Chinese Laundry in America’s Backyard

One of the world’s most powerful journalistic mouthpiece – The  Economist – came up this week with a startling relevation that there might be a competitor to the famous Panama Canal coming up in the near foreseeable future. This has literally opened up the floodgates; in this context, a barrage of opinions and columns which I can reasonably predict to come up in the coming days by the global diaspora.

A place that looks as if it is still sleeping, the Brito river in Nicaragua might become the stage of a world conflict in the next decade. The main brouhaha is about a new canal being envisioned in Nicaragua, by the Chinese government-military and some big Chinese companies, which could very well pose as a competitor t the Panama Canal, providing an alternate route between the busiest sea routes in the world, joining the two biggest oceans in the world- the Pacific and the Atlantic.

Chinese billionaire, Wang Jing’s company is willing to gamble 40 billion USD on a fiendishly astute project, which would make a canal that exceeds the existing Panama canal in all aspects – allowing 500 metre long supertankers to pass through, a problem that both the Suez and the Panama face in the wake of ever-increasing size of ships.

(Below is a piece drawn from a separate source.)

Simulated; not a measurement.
{"formula": "CuAg2Zn3", "space_group": "C2/m", "property": "electric field gradients and quadrupole couplings", "method": {"name": "r²SCAN", "program": "dft", "known_error": "In our tests on 74 crystals, 83 quadrupole couplings of various elements lay typically 10% from the measured ones, and within 25% four times in five, though small ones can be far off."}, "notes": ["The gradients are for atoms at rest. Vzz is the tensor's principal value of largest size. A coupling is the size of eQVzz/h, for the isotope's tabulated quadrupole moment Q (Stone, IAEA, INDC(NDS)-0833, 2021). A site's number counts its element's sites in the structure's order."], "caution": "Some of these results are doubtful; see the notes after them.", "values": {"sites": {"Cu": {"Vzz_1e21_V_per_m2": 0.67, "asymmetry": 0.04, "Vzz_axis": "at 34° to its shortest bond (to Zn)", "isotope": "63Cu", "quadrupole_coupling_size_MHz": 3.54, "highest_NQR_line_MHz": 1.77}, "Ag1": {"Vzz_1e21_V_per_m2": 2.47, "asymmetry": 0.08}, "Ag2": {"Vzz_1e21_V_per_m2": 3.76, "asymmetry": 0.07}, "Ag3": {"Vzz_1e21_V_per_m2": 3.78, "asymmetry": 0.08}, "Zn1": {"Vzz_1e21_V_per_m2": -2.28, "asymmetry": 0.61, "isotope": "67Zn", "quadrupole_coupling_size_MHz": 6.73, "highest_NQR_line_MHz": 1.9}, "Zn2": {"Vzz_1e21_V_per_m2": -2.25, "asymmetry": 0.58, "isotope": "67Zn", "quadrupole_coupling_size_MHz": 6.64, "highest_NQR_line_MHz": 1.88}}}, "structure": {"cell": {"a": 4.812, "b": 8.414, "c": 8.882, "beta": 100.99}, "sites": [["Cu", "4g", 0, 0.3327, 0], ["Ag", "2a", 0, 0, 0], ["Ag", "2d", 0, 0.5, 0.5], ["Ag", "4h", 0, 0.1658, 0.5], ["Zn", "4i", 0.2692, 0, 0.7619], ["Zn", "8j", 0.2451, 0.3255, 0.7616]], "relaxed_in": "r²SCAN", "starting_structure": "a calculated one from the Alexandria database"}, "ground_state": {"method": "r²SCAN", "program": "dft", "energy_above_hull_meV_per_atom": 70, "magnetic_order": "none"}, "notes_on_the_results": {"notes": ["At Cu, a coarser mesh of k-points changes the gradient by 16%.", "By Löwdin's projections, Cu's d orbitals hold 9.83 electrons, and dxy + dx²−y² − (dxz + dyz)/2 − dz² is +0.02, with z along the axis of Vzz. These counts move charge from anions to cations, so they compare only between sites with like neighbours, and to about 0.03 electron. A positive imbalance makes Vzz more positive, but uneven p orbitals, which aren't counted, often outweigh it.", "At Ag1, Ag2, Ag3, Zn1 and Zn2, a coarser mesh of k-points may change the gradient by up to a quarter, or by 0.04 × 10²¹ V/m² where it is small."]}, "run_times": {"this_property": ["r²SCAN single point with electric field gradients, 2 runs (12 atoms): 26 s (480 k-points) and 84 s (1,183 k-points) on 16 vCPUs (Intel Xeon).", "r²SCAN single point (12 atoms, 480 k-points): 35 s on 16 vCPUs (Intel Xeon).", "Together these used 39 vCPU-minutes."]}}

The construction alone would be a spectacle. Some 50,000 labourers (perhaps a quarter of them Chinese) might work on site, and 2,000 diggers, dredgers and other giant machines would excavate about 5 billion cubic metres (177 billion cubic feet) of dirt, using 5 billion litres of fuel in the process. They will lay what they dig up 1.5km either side of the canal, which HKND promises to turn into new arable land about three times the size of Manhattan, partly for the 30,000 people uprooted from their homes.

Construction will no doubt damage the environment. A 107km-long, 280-metre-wide trench will be dredged through pristine Lake Nicaragua, rainforests will be uprooted, big-cat migration routes traversed and indigenous families ousted from sacred lands. Mr Wild pledges that, when finished, the reforested land along the canal route will be better cared for than it is now. But can any pharaonic enterprise, let alone a Chinese one, be trusted not to cut corners? Environmentalists will try to block it every step of the way.

Screenshot (2)

The proposed canal route

But all these considerations and grandiose plans apart, this mega project raises many dangerous questions. Nicaragua, a relatively obscure country, has willingly let go of its sovereignty and has given a concession of 100 years to the Chinese company. What future does this hold for Nicaragua? Will this project shoot-up its economy – Yes, definitely it will. But can we eliminate the thought that this is  just another of a series of Chinese incursions in foreign territory, something on the lines of South China Sea? And most importantly, will this turn out to be a 21st Century Cuban Missile Crisis, where the meek country of Nicaragua maybe used by the Chinese military as a base to target the American soil – after all they built an air strip on those disputed islands which have the capability to land any air force plane for that matter ? Who can stop if the Chinese Navy decides to send its warship on a hopscotch from one ocean to another?

These are some serious questions that need not only some very deep thought, but also some constructive action. After all USA, with its own version of “Truth, Justice & Liberty” which it continues to uphold in all corners of the world, to not do something about what’s going on in its own backyard is something surprising.

So far, America has been phlegmatic about the enterprise. Perhaps, like Jorge Quijano, administrator of the Panama Canal, it believes that financially the project is a bottomless pit and has no future. Mr Quijano reckons that for the Nicaraguan canal to earn a competitive return on investment, it would have to charge double the tolls levied in Panama, which would put off most customers.

Nicaragua’s Sandinista rulers shrug off the worry. “If China is behind the project, it will not be a big problem for Wang Jing to get the financing,” Mr Coronel says. After all, what wouldn’t China pay to see one of its naval fleets one day emerging from the Central American jungle right under America’s nose?